From: Paula Miller, Dewsbury
Dear Sir,
My heartfelt sympathies go to the family of Ian Tomlinson, a decent working class man who was knocked to the ground by a masked cop while other police officers with batons and attack dogs looked on. He then died shortly after.
Although Ian was video-taped being beaten and knocked down currently no charges have been brought against this cop.
The reasons are the disagreement between pathologists about the cause of death and a six month time limit on some assault charges.
Well I’m one member of the public who thinks the coroner’s office and prosecution service should have worked to a time frame that would have allowed an assault charge to remain an option if murder charges were not appropriate given the evidence.
We need to get in touch with the government and tell them Dewsbury people expect them to contact the Tomlinson family and send their respects and ask if they can help.
Sadly it seems all our politicians are so immersed in their own careers, image, and expense accounts we cannot expect them to be so decent by themselves.
And who suffers most as a result of this government indifference and bureaucratic incompetence?
Working class families in most need of help, and vulnerable children such as baby P who was reliant on a social services that were not there, a policeman that never arrived, and a government that was simply too late.
Sadly for Mr Tomlinson this seems to be the case again.
Our society is not broken – it is slowly decaying.
We need to wake up and get our government moving.
If we cannot trust the police to be on our side, and not working against us, what hope is left!

Birkdale pride
From: Greg Lambert, Dewsbury Moor
Dear Sir,
I’m pleased that people are getting behind Birkdale High School. To be honest most people (including me until recently) still have a bit of a poor image of the school which is not deserved any more.
They still refer back to GCSE results from years ago when they talk about a failing school, but that all changed a while ago.
I have no connection to the school at all, but I want them and the pupils to have a fair crack of the whip.
If public opinion is taken into account when they’re thinking about closing schools then I hope people have got the right facts at their disposal and don’t judge Birkdale on its past reputation.
From the details and results I’ve been reading about, it’s not the same school any more.

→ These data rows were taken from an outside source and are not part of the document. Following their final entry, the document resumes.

Properties predicted by machine learning for possibly hypothetical materials.

Calculations on sodium barium bromide (NaBaBr3) (Cmcm) with ML-r2SCAN+D4 (remark: without LO-TO splitting) yield an ω_max(Γ) of 174 cm-1.
With ML-r2SCAN with HSE06 band edges, we obtain for interstitial H in Sr(SCN)2 (C2/c) (remark: further charges may be stable) a (0/−1) charge transition level above the VBM of 2.64 eV.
Approximate values from a learned model.

Formula; Symmetry; System; Functional; Remark; Result
MgZnCd₂S₄; R32; -; ML-r2SCAN, quasi-harmonic to first order; -; r²SCAN orientation-averaged coefficient of linear thermal expansion at 300 K 5 10⁻⁶/K
Ba2YCu5S6; C2/m; neutral S vacancy, S-rich; ML-DFT-r2SCAN; -; ΔEf 3.3 eV
RhIr; Pnma; (101) slab; ML-DFT-r2SCAN; -; work function φ 5.1 eV
SrLa₉Ga₄SiGeP₄; P4/nmm; -; ML-DFT-r2SCAN; -; bulk modulus B0 61 GPa
LaIn₂Te; P4/mmm; (111) slab; ML-RPBE; -; DFT-RPBE OH adsorption energy -0.8 eV
Mg15Cr; P-6m2; (11-21) surface; ML-DFT-r2SCAN; -; surface energy σ 0.7 J/m^2
I4/m Zr5Te4(100) on F-43m YPtSb(110); -; -; ML-r2SCAN+rVV10; this method failed a lab check; interfacial work of separation 1.0 J/m^2
glassy HfGeB (atomic ratio Hf:Ge:B = 90:4:6); -; -; ML-DFT-r2SCAN; a learned potential made the glass; ρ 13.3 g/cm^3
amorphous Si47Ni20Ca17B16 oxynitride with 28% N; -; -; ML-r2SCAN with HSE06's shift; "a learned potential made the glass; this method failed a lab check"; estimated optical band gap Eg from the Tauc plot 4.4 eV
niobium carbide (100)/1L palladium diselenide junction; -; -; ML-r2SCAN+rVV10 with HSE06 band edges; this method failed a lab check; barrier height ΦBn 0.7 eV
LaAg3Ga2; Cmmm; (001) surface; ML-DFT (LDA); -; work function φ 4.1 eV
W₁₆.₆Si₆.₇Sc₃.₂Ba₂.₆O₇₀.₈ glass; -; -; ML-DFT-r2SCAN; a learned potential made the glass; DC dielectric constant 9
Pd₅AuIn₃; P6₃/mcm; -; ML-DFT-r2SCAN; -; bulk modulus B0 142 GPa
Pb3SiTe4; P4/mmm; (001) surface; ML-r2SCAN+rVV10; -; ionization potential 4.4 eV
tantalum trialuminide (TaAl₃); I4/mmm; -; ML-PBEsol + SOC; -; resistivity ρ at 300 K 26 μΩ-cm
Nb₂₇.₆Ba₁.₈O₇₀.₇ glass; -; -; ML-r2SCAN+rVV10; a learned potential made the glass; ρ 4.3 g/cm^3
niobium diantimonide (10-1) [C2/m] on top of germanium dioxide (110) [P4₂/mnm]; -; -; ML-r2SCAN+rVV10 with HSE06 band edges; this method failed a lab check; barrier height ΦBn 0.4 eV
crystalline Nb₃VN₄ in contact with zirconia, interfacial oxygen 4.5 nm⁻²; -; -; ML-DFT-r2SCAN; a learned potential made the glass; ideal work of separation with unrelaxed surfaces 4.2 J/m^2
Li₂Pt₃; Im-3; -; ML-DFT-r2SCAN; -; Drude plasma energy ħΩ_p 4.4 eV
SnGeS₂; P2₁/c; -; ML-r2SCAN+rVV10; -; formation energy -0.4 eV per atom
calcium selenogallate (CaGa₂Se₄); Fddd; Ga-site Cr (CrGa); ML-r2SCAN with HSE06 band edges; further charges may be stable; ε(1+/0) − Ev 0.8 eV
interface of CdSSe (18.75% Se) with indium phosphide grown on InP(001); -; -; ML-HSE06 + SOC; this method failed a lab check; CBO (InP relative to CdS₀.₈₁₂₅Se₀.₁₈₇₅) 0.2 eV
SFrBi; F-43m; (110) surface, from the bulk band edges; ML-DFT-HSE06; -; ionization potential 3.4 eV
columbium (Nb); -; single fluorine impurity atom; ML-DFT-r2SCAN; -; heat of solution with respect to the pure elemental solute -1.8 eV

# Learned estimates of DFT results for materials that may not exist (not first-principles results)

| Compound | Theory | Remark | n-SBH [eV] |
|---|---|---|---|
| monolayer WSi2N4 on CuZn(110) | ML-r²SCAN+rVV10 with HSE06 band edges | this method failed a lab check | 1.49 |
| monolayer antimonene on NiSi2(110) | ML-r²SCAN+rVV10 with HSE06 band edges | this method failed a lab check | 0.77 |
| Bi$_2$Te$_3$ monolayer on a ZrSiS electrode | ML-r²SCAN+rVV10 with HSE06 band edges | this method failed a lab check | -0.26 |
| HfS$_2$ monolayer on an Y (0001) electrode | ML-r²SCAN+rVV10 with HSE06 band edges | this method failed a lab check | 0.32 |
| monolayer antimonene on Re(0001) | ML-r²SCAN+rVV10 with HSE06 band edges | this method failed a lab check | 0.76 |
| TiS$_3$ monolayer on a RuAl (110) electrode | ML-r²SCAN+rVV10 with HSE06 band edges | this method failed a lab check | 0.04 |
| PbI$_2$ monolayer on a W (100) electrode | ML-r²SCAN+rVV10 with HSE06 band edges | this method failed a lab check | 1.17 |
| PbI$_2$ monolayer on a Ti$_3$C$_2$Cl$_2$ electrode | ML-r²SCAN+rVV10 with HSE06 band edges | this method failed a lab check | 0.38 |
F-43m ZnS(100) on I4mm Pb2ZrTiO6(110) [perovskite (100)] | ML-r²SCAN+rVV10 with HSE06 band edges | valence band offset of ZnS with respect to Pb2ZrTiO6: -0.02 eV
film of KZnF3(110) on GaAs(100) | ML-r²SCAN+rVV10 with HSE06 band edges | valence band offset of KZnF3 with respect to GaAs: -4.52 eV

Output of a DFT surrogate.

Compound, Symmetry, Theory, Result
monoclinic Zn₃Cd₃Hg₂Se₈, Cm, "ML-r²SCAN, quasi-harmonic to first order", αV/3 at 300 K (r2SCAN) 6 ×10⁻⁶ K⁻¹
orthorhombic YBi₂WO₈, Cmmm, "ML-r²SCAN, quasi-harmonic to first order", αV/3 at 300 K (r2SCAN) 7 ×10⁻⁶ K⁻¹
monoclinic LaPN₂, C2/c, ML-r2SCAN, orientation-averaged linear expansion coefficient α(300 K) 8 ×10⁻⁶ K⁻¹
cubic NaLi₁₁As₄, Pm-3m, "ML-r²SCAN+rVV10, quasi-harmonic to first order", αV/3 at 300 K (r2SCAN) 32 ×10⁻⁶ K⁻¹
trigonal Be₁₅Al₄O₂₁, P31m, ML-r2SCAN, orientation-averaged linear expansion coefficient α(300 K) 5 ×10⁻⁶ K⁻¹
orthorhombic Ba₃AlAs₃, Pnma, "ML-r²SCAN, quasi-harmonic to first order", αV/3 at 300 K (r2SCAN) 15 ×10⁻⁶ K⁻¹
orthorhombic Hf₇Al₄Ge₂₄, Cmcm, ML-r2SCAN, orientation-averaged linear expansion coefficient α(300 K) 11 ×10⁻⁶ K⁻¹
triclinic Sr₄Zn₂Ru₂Se₂O₁₅, P-1, ML-r2SCAN, orientation-averaged linear expansion coefficient α(300 K) 10 ×10⁻⁶ K⁻¹
tetragonal Zr₅Si₃, I4/mcm, ML-r2SCAN, orientation-averaged linear expansion coefficient α(300 K) 7 ×10⁻⁶ K⁻¹
tetragonal DyIrGe₂, I4₁/amd, "ML-r²SCAN, quasi-harmonic to first order", αV/3 at 300 K (r2SCAN) 9 ×10⁻⁶ K⁻¹
tetragonal Ca₃La₂₀Y₂Mg₁₅Zr₁₀, P4/mmm, ML-r2SCAN, orientation-averaged linear expansion coefficient α(300 K) 12 ×10⁻⁶ K⁻¹
Nd7Co6Al7, P-6m2, ML-r2SCAN, orientation-averaged linear expansion coefficient α(300 K) 13 ×10⁻⁶ K⁻¹
monoclinic LiBe₃BO₅, P2₁, "ML-r²SCAN, quasi-harmonic to first order", αV/3 at 300 K (r2SCAN) 6 ×10⁻⁶ K⁻¹
cubic Ba₆ZrTi₂Pb₄O₁₈, Fm-3m, ML-r2SCAN, orientation-averaged linear expansion coefficient α(300 K) 11 ×10⁻⁶ K⁻¹
tetragonal Nd₈Sn₈Pt₇Au, P-42m, "ML-r²SCAN, quasi-harmonic to first order", αV/3 at 300 K (r2SCAN) 11 ×10⁻⁶ K⁻¹
cubic ZrNbVIr, F-43m, "ML-r²SCAN, quasi-harmonic to first order", αV/3 at 300 K (r2SCAN) 7 ×10⁻⁶ K⁻¹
triclinic NbO3 in P-1, neutral O monovacancy, in the oxygen-rich limit / ML-r2SCAN+rVV10 / energy of formation 1.03 eV
hexagonal titanium in P63/mmc, V as a dilute alloying solute / ML-r2SCAN / heat of solution with respect to the pure elemental solute 0.46 eV
trigonal Ca2(BO3)I in P-3m1 / ML-HSE06 / predicted bandgap energy 5.00 eV
tetragonal SnGeO4 in I41md, Sb substituting for Sn / ML-r2SCAN with HSE06 band edges (remark: further charges may be stable) / trap level E_t − E_v (0/+) 3.04 eV
tetragonal Ba3SiO5(110)/cubic CdS(111)A heterointerface / ML-r2SCAN+rVV10 with HSE06 band edges / valence band step from the substrate to the film -0.18 eV
monolayer Sb2Te3 on Bi(01-12) / ML-r2SCAN+rVV10 / ideal work of separation (unrelaxed) 0.36 J m⁻²
NbPd3 on BP(110) / ML-r2SCAN with HSE06 band edges (remark: this method failed a lab check) / electron Schottky barrier 1.30 eV
cubic boron monoarsenide in F-43m, P substituting for B, under the most favorable growth conditions for the defect / ML-r2SCAN with HSE06 band edges (remark: further charges may be stable) / formation energy with the Fermi level at midgap 2.84 eV
amorphous Si-H-N-C (16 at.% H, 11 at.% N and 8 at.% C, balance Si, 2.152 g/cc) / ML-r2SCAN+rVV10 (remark: a learned potential made the glass) / formation energy per atom 0.01 eV per atom
Ra2CdF8 in Imm2 / ML-r2SCAN / effective mass of a hole (m*_h) 7.5 m0
orthorhombic LaRh(001) on a cubic Li3Sb(110) substrate, coincidence cell 2 / ML-r2SCAN+rVV10 (remark: this method failed a lab check) / work of separation W_sep 1.43 J m⁻²
monoclinic ScHf(CN2)2N in C2/m, temp. 300 K / ML-r2SCAN / k_L (no isotope scattering) 5.6 W m⁻¹ K⁻¹
hexagonal rubidium tetrafluoroaluminate in P-62m / ML-r2SCAN (remark: without LO-TO splitting) / top zone-centre optical mode 698 cm⁻¹
(NH4)2CrO4 in C2/m / ML-r2SCAN / optical permittivity ε_opt 2.87
tetragonal Ga2GeTe in I-42d / ML-HSE06 / optical permittivity ε_opt 12.7
triclinic Cs2HfGe2Cl10 in P1 / ML-HSE06 / predicted bandgap energy 4.25 eV
Sn(100) deposited on CaF2(110) / ML-r2SCAN+rVV10 with HSE06 band edges / electron Schottky barrier 4.35 eV
LaPSe3 in P21/c, (010) surface / ML-r2SCAN+rVV10 / ionization potential (IP) 5.67 eV
monoclinic SiTeO5 in P21 / ML-r2SCAN+rVV10 / predicted bandgap energy 2.76 eV
monoclinic RbK2ScF6 in P21/c / ML-r2SCAN / conduction-band effective mass 0.60 m0
single-layer SnO contacted by Ni(111) / ML-r2SCAN+rVV10 with HSE06 band edges (remark: this method failed a lab check) / electron Schottky barrier 1.67 eV
monolayer WSSe (S side down) on TiN(100) / ML-r2SCAN+rVV10 with HSE06 band edges (remark: this method failed a lab check) / electron Schottky barrier 0.13 eV
amorphous Sn0.63W0.2In0.17O2.115 / ML-r2SCAN+rVV10 (remark: a learned potential made the glass) / ρ 6.66 g/cm³
Al3Ga deposited on SiO2 / ML-r2SCAN (remark: a learned potential made the glass; this method failed a lab check) / EWF 3.96 eV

Machine-learning estimates (not first-principles results).

ML-HSE06 + spin-orbit coupling run on interface of In0.5625Ga0.4375As0.875Sb0.125 with AlAs0.75Sb0.25, coherently strained to (001)-oriented GaAs (remark: this method failed a lab check) finished: valence band offset E_v(In0.5625Ga0.4375As0.875Sb0.125) − E_v(AlAs0.75Sb0.25) = 0.48 eV
ML-hybrid DFT (HSE06) run on AcGd2YO8 (Cc) finished: predicted energy gap = 5.37 eV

A place for our hidden treasures
From: Name and address supplied
Dear Sir,
I’m writing to express my anger about the future of Knowl House in Mirfield. The council have denied they’re going to sell it, but there’s no smoke without fire.
I wouldn’t want it to fall into private hands as whoever buys it may not have the interests of Mirfield at heart. I’d rather let the Walker family have it back instead.
The covenant should protect Knowl House from sale, but in the event that it doesn’t the money Kirklees gets for it may not be spent in Mirfield either.
It would be a blow on top of losing council jobs to Huddersfield or somewhere else at a time when employment is hard to come by following the recession.
But I’ve always thought that using Knowl House for ancillary council services was never the best use of the building anyway as it’s not open for all the public to use.
If catering and cleaning are moved out of Knowl House I’d like to see it turned over for Mirfield residents to use in some form that’s more in keeping with the covenant.
One idea could be for an art gallery as I believe Kirklees, like many councils, have hundreds of paintings and sculptures in storage that people never see.
I’ve long thought that such a magnificent old building, complete with lovely grounds, would make a nice setting for the many treasures Kirklees keeps hidden.
It would get people from Mirfield and all over visiting Knowl House in a way they don’t at the moment and the idea might pay for itself with a shop and cafe.
But I suspect the looming cuts mean such ideas will never come to fruition, short of a lottery windfall. The main thing is Knowl House should not be sold off.

Thanks for
your generosity
From: Wendy Senior, Dewsbury
Dear Sir,
I would like to thank everyone who put money into my collection tin in aid of the Help for Heroes charity.
Thanks to their generosity I have been able to send a cheque for £100 to the Headley Court Rehabilitation Centre to help soldiers wounded in Afghanistan.